Directions >> Every line of the entries below from the one containing "DFT results" to the one containing "MnIr8 & No.", both ends included, must be written out exactly. No other line belongs in the answer.

Saved data entries
Simulation summary

Compound	System	Functional	Remark	Result
polar Pca2₁ phase of ZrO$_2$ with 12.5 cat.% B and compensating vacancies on 3.12% of O sites	fully relaxed, one Zr$_{28}$B$_4$O$_{62}$ special quasirandom structure (SQS), single-domain, x_1 along the long axis and x_3 along P, with P referenced to fluorite	DFT (LDA)	not checked against measurements; the polar phase is strongly distorted	d33 piezoelectric coefficient -1.9 pm/V; d31 piezoelectric coefficient 0.3 pm/V; d32 piezoelectric coefficient -1.0 pm/V; d15 piezoelectric coefficient -0.2 pm/V; d24 piezoelectric coefficient 9.8 pm/V; thin-film piezoelectric coefficient d33,f along c, substrate-clamped -2.09 pm/V
polar Pca2₁ HfO$_2$ with cation-site fractions of 3.12% In and 3.12% Nb	fully relaxed, one Hf$_{30}$InNbO$_{64}$ special quasirandom structure (SQS), single-domain, x_1 along the long axis and x_3 along P, with P referenced to fluorite	hybrid DFT (HSE06)	not checked against measurements	d33 piezoelectric coefficient -1.6 pm/V; d31 piezoelectric coefficient -4.9 pm/V; d32 piezoelectric coefficient -1.4 pm/V; d15 piezoelectric coefficient -3.9 pm/V; d24 piezoelectric coefficient 5.6 pm/V; thin-film piezoelectric coefficient d33,f along c, substrate-clamped -3.27 pm/V
polar Pca2₁ phase of HfO$_2$ with 6.25 cat.% Ba and compensating vacancies on 3.12% of O sites	fully relaxed, one Hf$_{30}$Ba$_2$O$_{62}$ special quasirandom structure (SQS), single-domain, x_1 along the long axis and x_3 along P, with P referenced to fluorite	DFT (r2SCAN)	not checked against measurements	d33 piezoelectric coefficient -1.8 pm/V; d31 piezoelectric coefficient -3.9 pm/V; d32 piezoelectric coefficient -3.6 pm/V; d15 piezoelectric coefficient -6.0 pm/V; d24 piezoelectric coefficient 4.3 pm/V; thin-film piezoelectric coefficient d33,f along c, substrate-clamped -3.96 pm/V
wurtzite GaN with Mg on 6.25% of the cation sites and W on 2.08% of the cation sites	stress-free, one quasi-random Ga44Mg3WN48 cell, single domain	DFT (PBEsol)	the same calculation in r2SCAN+rVV10 missed its lab check	d33 piezoelectric coefficient 3.3 pm/V; d31 piezoelectric coefficient -1.7 pm/V; d15 piezoelectric coefficient -3.3 pm/V; thin-film piezoelectric coefficient d33,f along c, substrate-clamped 2.42 pm/V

Simulation summary

* (11-20)-oriented LiNbO3-type MgO3Sn surface: r²SCAN E_vac − E_VBM 7.04 eV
DFT results

formula & space group & system & method & remark & result \\
\hline
MnIr8 & No. 139 & neutral N interstitial defect (N(i)), 27-atom cell, Mn-rich & PBEsol & - & defect formation enthalpy ΔHf 2.34 eV \\
CsAgBr2 & - & thin (100)-oriented layer, about 10 Å thick, with Au for the outermost Ag & LDA & - & calculated electronic band gap 2.15 eV \\
RuPtNi2Si8 & No. 2 & neutral vacant Ni site (Vac(Ni)), 36-atom cell, from the pure elements & MS1 & doubtful: it includes the strain energy of another functional's geometry & defect formation enthalpy ΔHf 2.46 eV \\
Ga4BAs3Sb2 & R3m & neutral B-on-Ga antisite (site 1 of 4), 40-atom cell, from the pure elements & r2SCAN & - & defect formation enthalpy ΔHf 1.96 eV \\
Cs2GeI4 & No. 139 & (100) face, 5.8 Å film & LDA & doubtful: it includes the strain energy of another functional's geometry & surface energy 0.17 J/m^2 \\
TaRu3Si2 & No. 123 & (110) face, 8.2 Å film & optB88-vdW & doubtful: it includes the strain energy of another functional's geometry & surface energy 2.15 J/m^2 \\
In8AlGaP4Sb6 & No. 5 & - & MACE-MPA-0 (machine-learned potential) & - & bulk modulus B0 51 GPa \\
HgZnSe2 & Pna21 & - & r2SCAN & - & average volume per atom 25.9 A^3/atom \\
ZnWN2 & P63/mmc & - & mBEEF & - & conduction-band effective mass 0.45 mₑ \\
Pt5Ni4 & - & thin (001)-oriented layer, about 8 Å thick ({210} on the underlying cubic axes), with Au for the outermost Ni & HSE06 & - & DOS near EF (about ±0.2 eV) 0.463 states/eV per atom; spin polarisation in the vicinity of the Fermi level -27.15 %; maximum spin magnetic moment on a single atom 1.384 μ_B \\
KSmS2 & R-3m & - & r2SCAN & - & DOS near EF (about ±0.2 eV) 1.291 states/eV per atom; average electron speed at the Fermi level 0.385 10⁵ m/s; spin polarisation in the vicinity of the Fermi level 100 %; maximum spin magnetic moment on a single atom 5.003 μ_B \\
Ti7Co6 & No. 166 & - & MACE-MPA-0 (machine-learned potential) & - & isotropic shear modulus μ (Hill approximation) 54.32 GPa; Hill Young's modulus EH 145.3 GPa; elastic constant C11 249.5 GPa; elastic constant C12 99.85 GPa; elastic constant C13 107.1 GPa; elastic constant C33 219.0 GPa \\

Computed values

MnFeGe (space group #59) (at 8 GPa) was studied in r2SCAN, where its largest Mn–ligand distance in the first coordination shell equals 3.122 Å and its relative change in volume ΔV/V0 equals -5.241 %.
Ba6ScPbO2 (space group P4/mmm) (P4/mmm order with 33% unlike pairs) was studied in WC (remark: doubtful: it includes the strain energy of another functional's geometry), where its energy difference ΔE with respect to the Fm-3m ordered configuration equals 2.603 meV/atom.
CuAl5 (space group #164) was studied in PBEsol, where its bulk modulus equals 92 GPa.
Within MACE-MPA-0 (machine-learned potential), W3Sn (space group #223) is found to have a ΔHf of 0.4 eV per atom.
Within r²SCAN+rVV10, B2 RhIn (-0.5% biaxial strain in the (110) plane) is found to have a theoretical energy gap of 0.0 eV.
C6H14N4O4Te2 (space group #2) (at 0.5 GPa) was studied in r²SCAN+D3(BJ), where its lattice constant a equals 6.044 Å, its unit-cell parameter b equals 7.647 Å, its cell parameter along the c axis equals 8.486 Å, its theoretical density equals 2.293 g/cm^3, its nearest-neighbor distance averaged over all atoms equals 1.173 Å and its min. O–1NN distance equals 1.212 Å.
Within r2SCAN, NbTaGe (space group I4/mmm) is found to have a ΔHf of -0.4 eV per atom.
Within SevenNet-0+D3(BJ) (machine-learned potential), InAl4N2P3 (space group #160) (+2% biaxial strain in the (0001) plane) is found to have a strain energy of 7.003 meV/atom and a mean biaxial stress (tension positive) of 3.258 GPa.
SrLiSn (space group #187) was studied in r2SCAN, where its theoretical density equals 4.131 g/cm^3, its nearest-neighbor distance averaged over all atoms equals 3.117 Å, its lattice constant a equals 5.064 Å, its cell parameter along the c axis equals 3.860 Å and its average of the 3 shortest interatomic distances from the Li site equals 2.924 Å.
Ru4Cu3Al3 (space group #8) (+1.6% biaxial strain in the (001) plane, other dimensions held) was studied in PBEsol, where its theoretical energy gap equals 0.0 eV.
Experimentally, LiLa2OsO6 (P21/c) has an ordered moment of 1.81 μB (powder, for Os, 3.5 K, neutron diffraction). Within PBEsol+SOC, LiLa2OsO6 (space group #14) is found to have a maximum atom-resolved spin moment of 1.724 μB and a maximum magnitude of the site-projected orbital moment of 0.109 μB.
Au8In3Sn (space group R3m) was studied in HSE03, where its theoretical energy gap equals 0.0 eV.
YSc2ZnN (space group P4/mmm) was studied in HSE06, where its bulk modulus equals 103 GPa.
TaIrCo4 (space group #216) (+1.5% biaxial strain in the (001) plane, other dimensions held) was studied in MACE-MPA-0 (machine-learned potential), where its strain energy equals 9.069 meV/atom and its mean biaxial stress (tension positive) equals 7.445 GPa.
Zr2CoNiSb2 (space group #115) (on the lattice of Zr2CoNiBi2) was studied in PBEsol, where its bulk modulus equals 108 GPa.
Within r2SCAN, W2Ru5Co (space group Amm2) is found to have a θD^el of 487.4 K.
La2Cu2PbSn (space group P-6m2) (-1.6% biaxial strain in the (0001) plane) was studied in LDA, where its atomic volume equals 24 A^3/atom.
BaAuSn (space group #187) was studied in HSE06, where its N(E) within ~0.2 eV of EF equals 0.371 states/eV per atom and its mean Fermi velocity ⟨vF⟩ equals 6.122 10⁵ m/s.
Within Hartree-Fock, TlCrIO6 (space group C2) (spins up-up-down) is found to have a net magnetic moment μ of 0.1 μ_B/atom.
Within PET-OMat-S (machine-learned potential), CaMgRh2Si2 (space group #164) is found to have a Hill shear modulus of 49.26 GPa, an E_Hill of 123.8 GPa, a C11 of 199.7 GPa, a C12 of 68.83 GPa, a C13 of 38.06 GPa and a C33 of 113.2 GPa.
Cu3Ni3Cd2 (space group Pmmm) was studied in r²SCAN+rVV10, where its N(E) within ~0.2 eV of EF equals 0.481 states/eV per atom.
C4H12F4O2Te2Sn2 (space group #2) was studied in HSE06+D3, where its atomic volume equals 13 A^3/atom.
Within PBEsol, ZnSb2SeSCl2 (space group #8) is found to have a theoretical density of 4.594 g/cm^3, a nearest-neighbor distance averaged over all atoms of 2.546 Å, a lattice constant a of 13.95 Å, a unit-cell parameter b of 3.806 Å, a cell parameter along the c axis of 6.686 Å and a β angle of the conventional unit cell of 90.63 deg.
Within r2SCAN, Zr3TaC2 (space group #164) is found to have an atomic volume of 16 A^3/atom.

Answer section >>
DFT results

formula & space group & system & method & remark & result \\
\hline
MnIr8 & No. 139 & neutral N interstitial defect (N(i)), 27-atom cell, Mn-rich & PBEsol & - & defect formation enthalpy ΔHf 2.34 eV \\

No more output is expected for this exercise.